Note
Access to this page requires authorization. You can try signing in or changing directories.
Access to this page requires authorization. You can try changing directories.
The Spark connector for Fabric Data Warehouse supports read and write operations in environments where Private Link is enabled at either the tenant or workspace level. Write operations use JDBC batch insert strategies that send data directly through the JDBC connection without external staging.
Prerequisites
Use these import statements at the beginning of your notebook or before you start using the connector:
import com.microsoft.spark.fabric
from com.microsoft.spark.fabric.Constants import Constants
JDBC batch insert write strategies
The connector exposes a writeStrategy option with two JDBC-based strategies:
| Strategy | Description | Duplicate safety |
|---|---|---|
MULTI_THREAD_NO_DUPLICATES_BATCH_INSERT |
Multi-threaded writes with staging tables | Full |
NO_DUPLICATES_BATCH_INSERT |
Single-threaded writes with staging tables | Full |
Both strategies use a two-phase commit approach. Data is first written to temporary staging tables, then atomically merged into the target table. This approach guarantees zero duplicates even when Spark retries failed tasks.

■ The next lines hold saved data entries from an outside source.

Ca7CuZn8O16 (Pmn2_1, orthorhombic) by r²SCANh -> density 4.94 g/cm³, energy above competing phases 68 meV/atom
alpha-Zn2SiO4 by r2SCAN -> density 4.26 g/cm³, energy above competing phases -33 meV/atom, cohesive energy 4.97 eV/atom [experiment: density 4 g/cm³ (willemite, specific gravity)]
NH4Mg3AlSi3O10(OH)2 (P2_1, monoclinic) by r2SCAN -> density 2.59 g/cm³, energy above competing phases -14 meV/atom, cohesive energy 5.27 eV/atom
YCr4C4 (I4/m, tetragonal) by r2SCAN -> density 5.89 g/cm³, energy above competing phases -40 meV/atom, cohesive energy 5.57 eV/atom, states at Fermi level 0.55 per eV per atom
KPt4CdB2 (I-42m) by r2SCAN -> density 9.93 g/cm³, energy above competing phases 57 meV/atom, cohesive energy 4.99 eV/atom, states at Fermi level 0.41 per eV per atom
NdCu3Ni4O12 (Immm) by r2SCAN -> density 6.32 g/cm³, energy above competing phases 114 meV/atom, states at Fermi level 0.27 per eV per atom
Zr4BN (Imma, orthorhombic) by PBEsol -> density 6.31 g/cm³, energy above competing phases 80 meV/atom, states at Fermi level 0.34 per eV per atom
Sr4La2Bi2Mg3NiTa4O24 (P-1) by r2SCAN -> density 7.52 g/cm³, cohesive energy 6.20 eV/atom
Ba16AuZr3O24 (P-1, triclinic) by r²SCAN0 -> density 6.37 g/cm³, energy above competing phases 74 meV/atom
Zn2Be4SeS5 (Cm) by r²SCAN+rVV10 -> density 3.44 g/cm³, cohesive energy 4.17 eV/atom
Mn7Ni2Al7 (Pmm2) by r2SCAN -> density 5.37 g/cm³, energy above competing phases 67 meV/atom, cohesive energy 3.88 eV/atom, states at Fermi level 0.43 per eV per atom
TlYO2 (R-3m, rhombohedral) by r2SCAN -> density 7.99 g/cm³, energy above competing phases 101 meV/atom, cohesive energy 5.53 eV/atom
AcN2 (P3_121, trigonal) by r2SCAN -> density 8.79 g/cm³, energy above competing phases -67 meV/atom, cohesive energy 5.30 eV/atom, states at Fermi level 0.49 per eV per atom
Zn4TiMo3O12 (Cm, monoclinic) by r2SCAN -> density 5.98 g/cm³, energy above competing phases 24 meV/atom, cohesive energy 5.18 eV/atom
Pb3O5 (Cmce, orthorhombic) by r2SCAN -> density 9.55 g/cm³, energy above competing phases 53 meV/atom, cohesive energy 3.83 eV/atom
CuGeSbTe (R-3m, rhombohedral) by r²SCAN+rVV10 -> density 6.05 g/cm³, energy above competing phases 119 meV/atom, cohesive energy 3.31 eV/atom, states at Fermi level 0.24 per eV per atom
Ba2Mg4Mn2Rh3Pd4 (Cm, monoclinic) by r²SCAN+rVV10 -> density 6.60 g/cm³, energy above competing phases 60 meV/atom, cohesive energy 4.09 eV/atom, states at Fermi level 0.46 per eV per atom
Mg5PtV12O36 (C2/m, monoclinic) by r2SCAN -> density 4.18 g/cm³, energy above competing phases 29 meV/atom, cohesive energy 5.74 eV/atom
BaFe7Sc15InS32 (Cm, monoclinic) by r2SCAN -> density 3.26 g/cm³, energy above competing phases 63 meV/atom, cohesive energy 5.11 eV/atom
W4C3O2 (R-3m, rhombohedral) by r2SCAN -> density 13.52 g/cm³, energy above competing phases 16 meV/atom, cohesive energy 7.51 eV/atom, states at Fermi level 0.09 per eV per atom
Zr5CSb3 (P6_3/mcm, hexagonal) by r2SCAN -> density 7.70 g/cm³, energy above competing phases -11 meV/atom, cohesive energy 5.74 eV/atom, states at Fermi level 0.69 per eV per atom
CsIn2AsSe2 (P-4m2, tetragonal) by r²SCAN+rVV10 -> density 5.28 g/cm³, energy above competing phases 34 meV/atom, cohesive energy 3.28 eV/atom
AlSi29C29N (Cm, monoclinic) by r2SCAN -> density 3.22 g/cm³, energy above competing phases 26 meV/atom, cohesive energy 6.39 eV/atom
Rb2AgPbBiTe4 (P3m1) by r²SCAN+rVV10 -> density 6.14 g/cm³, energy above competing phases 14 meV/atom, cohesive energy 2.94 eV/atom, states at Fermi level 0.01 per eV per atom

Automatic strategy selection
In private link-enabled environments, the connector automatically selects MULTI_THREAD_NO_DUPLICATES_BATCH_INSERT. No configuration is needed.
df.write \
.mode("overwrite") \
.synapsesql("<warehouse name>.<schema name>.<table name>")
Explicit strategy selection
You can override the strategy manually by using the writeStrategy option.

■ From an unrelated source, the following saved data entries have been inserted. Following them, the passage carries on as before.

Simulation summary

* Ta₄MoS₁₀ (Cm): r²SCAN+rVV10 enthalpy of formation -1.17 eV per atom
* MgBeSn2As4 (I-4): r²SCAN+rVV10 enthalpy of formation -0.30 eV per atom
* OsW7S16 (Cm): HSE06+D3 enthalpy of formation -0.75 eV per atom
* Ti₂Ag (I4/mmm): DFT-PBEsol enthalpy of formation -0.07 eV per atom [expt.: formation enthalpy -6.901 kJ/mol (powder, direct synthesis calorimetry)]
* Sc₃SiS₂ (P3̄m1): DFT-r2SCAN enthalpy of formation -1.65 eV per atom
* MoRhP (Pnma): DFT-r2SCAN enthalpy of formation -0.64 eV per atom
* LiPt₃B (P6̄2m): DFT-r2SCAN enthalpy of formation -0.55 eV per atom
* Hg₄CdS₅ (P3m1): r²SCAN+rVV10 enthalpy of formation -0.31 eV per atom
* Mg₃HfRh₄ (P4/mmm): DFT-r2SCAN enthalpy of formation -0.74 eV per atom
* Hf₂Ge (I4/mcm): DFT-PBEsol enthalpy of formation -0.72 eV per atom
* Sc₃GeTe₂ (Immm): r²SCAN+rVV10 enthalpy of formation -1.26 eV per atom
* Ge3Te2S (P-3m1): r²SCAN+rVV10 enthalpy of formation -0.04 eV per atom
* Ba₂Ag₃In (Cm): DFT-r2SCAN enthalpy of formation -0.33 eV per atom
* KNb₄O₆ (P4/mmm): DFT-r2SCAN enthalpy of formation -2.48 eV per atom
* Fe2NiGa (F-43m): DFT-r2SCAN enthalpy of formation -0.18 eV per atom
* Pd₈ZnSb₂ (Immm): DFT-r2SCAN enthalpy of formation -0.42 eV per atom
* MgNi2Sb (Fm-3m): r²SCAN+rVV10 enthalpy of formation -0.21 eV per atom
* CuAuIn₂Te₂Se₂ (C2): r²SCAN+rVV10 enthalpy of formation -0.34 eV per atom
* M'-TbTaO₄: DFT-HSE06 enthalpy of formation -3.39 eV per atom
* Ba2MgAl7 (C222): r²SCAN+rVV10 enthalpy of formation -0.27 eV per atom
* Ti₂PTe₂ (R3̄m): r²SCAN+D4 enthalpy of formation -1.05 eV per atom
* LaCoN₃ (P2₁/m): DFT-r2SCAN enthalpy of formation -0.41 eV per atom
* TaVO₄ (I4₁md): r²SCAN+rVV10 enthalpy of formation -2.99 eV per atom
* GeSiTe₃ (P3̄1m): DFT-r2SCAN enthalpy of formation -0.06 eV per atom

# Multi-threaded (recommended for faster throughput)
df.write \
.mode("overwrite") \
.option("writeStrategy", "MULTI_THREAD_NO_DUPLICATES_BATCH_INSERT") \
.synapsesql("<warehouse name>.<schema name>.<table name>")
# Single-threaded (use if you encounter OutOfMemoryErrors)
df.write \
.mode("overwrite") \
.option("writeStrategy", "NO_DUPLICATES_BATCH_INSERT") \
.synapsesql("<warehouse name>.<schema name>.<table name>")
How it works
Phase 1: Write to staging tables
Each Spark partition writes its rows into dedicated temporary staging tables using multi-row INSERT INTO … VALUES statements. Staging tables are truncated before each write, so if Spark retries a task, the data is cleanly re-inserted with no duplicates.

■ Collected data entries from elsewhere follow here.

With HSE06 (relaxed in HSE06), we obtain for N_O in amorphous In-Zn oxide (In:Zn = 1:5) (O site with Zn nearest neighbors at 1.95, 1.96, 1.96 and 2.01 Å before doping, EC − EF = 0, energies referred to ½N2 and ½O2) (remark: a learned potential made the glass; not checked against measurements, and a related check on crystals missed; one site in one model) a ΔEf (charge +1) of 5.24 eV, a ΔEf (charge 0) of 4.81 eV and a ΔEf (charge -1) of 3.99 eV.
With HSE06 hybrid DFT, we obtain for H interstitial near SiO2 on polar-face 4H-SiC (2.0 Å into the amorphous SiO2 from interface 2, the C face, (000-1), of 4H-SiC against SiO2, bonded to 1 O at charge +1, bonded to 1 C at charge -1, Fermi level at the VBM of 4H-SiC, against H2 molecules) (remark: one site in one model; the H stays a proton, with its electrons on the stack's own atoms; not checked against measurements) a ΔEf, charge state 0 of 0.64 eV.
With rev-vdW-DF2, we obtain for adsorbed TiNBr3 on N/Ti-terminated TiN(100) (remark: this method missed its lab check) a formation energy ΔEf with respect to solid titanium and gaseous HBr, NH3 and H2 of -6.70 eV.
Calculations on WO2(C2H4)Cl adsorbed on W(110) with r²SCAN+rVV10//rev-vdW-DF2 (remark: the same calculation in rev-vdW-DF2 missed its lab check; some starts fell apart, so it may be short-lived) yield an E_form (ref. W(s), CH4(g), HCl(g), H2O(g), H2(g)) of -3.07 eV.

DFT results

| crystal | symmetry | functional | sum of the 0 K compliance matrix elements S11 and S12 [1/TPa] | elastic compliance S13 at 0 K [1/TPa] | elastic compliance S33 at 0 K [1/TPa] |
|---|---|---|---|---|---|
| MgAl2Se4 | R-3m | r2SCAN+rVV10 | 8.09 | -2.21 | 23.7 |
Q: What does r²SCAN+rVV10 give for the reaction [C4H9O3P]H* + HfCp2Me2 → [C4H9O3P]Hf(C5H5)2Me* + CH4 (HfCp2Me2 = bis(cyclopentadienyl)dimethylhafnium) at a full inhibitor layer of butylphosphonic acid (bound by BuPO3H2 + OH* → PC4H10O3* + H2O; 3.4 per nm²) on OH-terminated amorphous SiO2 (4.1 OH nm⁻²) (supercell area of 1.45 nm²) (remark: not checked against measurements; one patch of a glass that a learned potential made; the slab has a lower form)?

The multi-threaded strategy parallelizes this step by having each partition use multiple writer threads, each writing to its own staging table.
Phase 2: Atomic merge
After all partitions complete, the driver merges every staging table into the target in a single atomic transaction. This approach guarantees that either all data lands in the target table or none does. All staging tables are cleaned up automatically.
Choose a strategy
Use the following guidance to choose a strategy:
- Start with
MULTI_THREAD_NO_DUPLICATES_BATCH_INSERT. It's the default in private link environments and provides the best throughput. - Switch to
NO_DUPLICATES_BATCH_INSERTif you encounter executor OutOfMemoryErrors. This strategy streams rows without buffering entire partitions, trading throughput for lower memory usage.
Both strategies provide identical zero-duplicate guarantees.
Increase writer threads for faster writes
You can increase throughput by increasing writer threads per Spark task.
df.write \
.mode("overwrite") \
.option("writeStrategy", "MULTI_THREAD_NO_DUPLICATES_BATCH_INSERT") \
.option("writerThreadsPerTask", "5") \
.synapsesql("<warehouse name>.<schema name>.<table name>")
The following table describes the configuration details for writer threads:
| Setting | Details |
|---|---|
| Default threads per task | 3 |
| Effect of more threads | More concurrent JDBC connections to the warehouse |
| Consideration | Higher executor memory usage; too many threads might cause OutOfMemoryErrors |
Code examples
Write data with auto-detection
The following example writes a Spark DataFrame to a warehouse table. The connector automatically selects the appropriate write strategy.
from pyspark.sql.functions import concat, lit, col, current_timestamp
df = spark.range(100000).toDF("id") \
.withColumn("name", concat(lit("user_"), col("id"))) \
.withColumn("score", (col("id") % 100).cast("int"))
df.write \
.mode("overwrite") \
.synapsesql("<warehouse name>.<schema name>.<table name>")
Append data to an existing table
The following example appends new rows to an existing warehouse table:
newData = spark.createDataFrame([
(1001, "Alice", 95),
(1002, "Bob", 87),
(1003, "Charlie", 92)
], ["id", "name", "score"])
newData.write \
.mode("append") \
.synapsesql("<warehouse name>.<schema name>.<table name>")
Write data at scale
The following example shows a large-scale write operation with repartitioning:
from pyspark.sql.functions import concat, lit, col, current_timestamp
bigDf = spark.range(10000000).repartition(16).toDF("id") \
.withColumn("name", concat(lit("user_"), col("id"))) \
.withColumn("city", lit("Seattle")) \
.withColumn("age", (col("id") % 100).cast("int")) \
.withColumn("salary", (col("id") * 1.5).cast("double")) \
.withColumn("active", col("id") % 2 == 0) \
.withColumn("created_at", current_timestamp())
bigDf.write \
.mode("overwrite") \
.synapsesql("<warehouse name>.<schema name>.<table name>")
Considerations
Currently, the connector with JDBC batch insert strategies:
- Supports all DataFrame save modes (ErrorIfExists, Ignore, Overwrite, Append).
- Is safe with Spark retries. Staging tables are truncated on retry.
- Doesn't support update, delete, or upsert operations.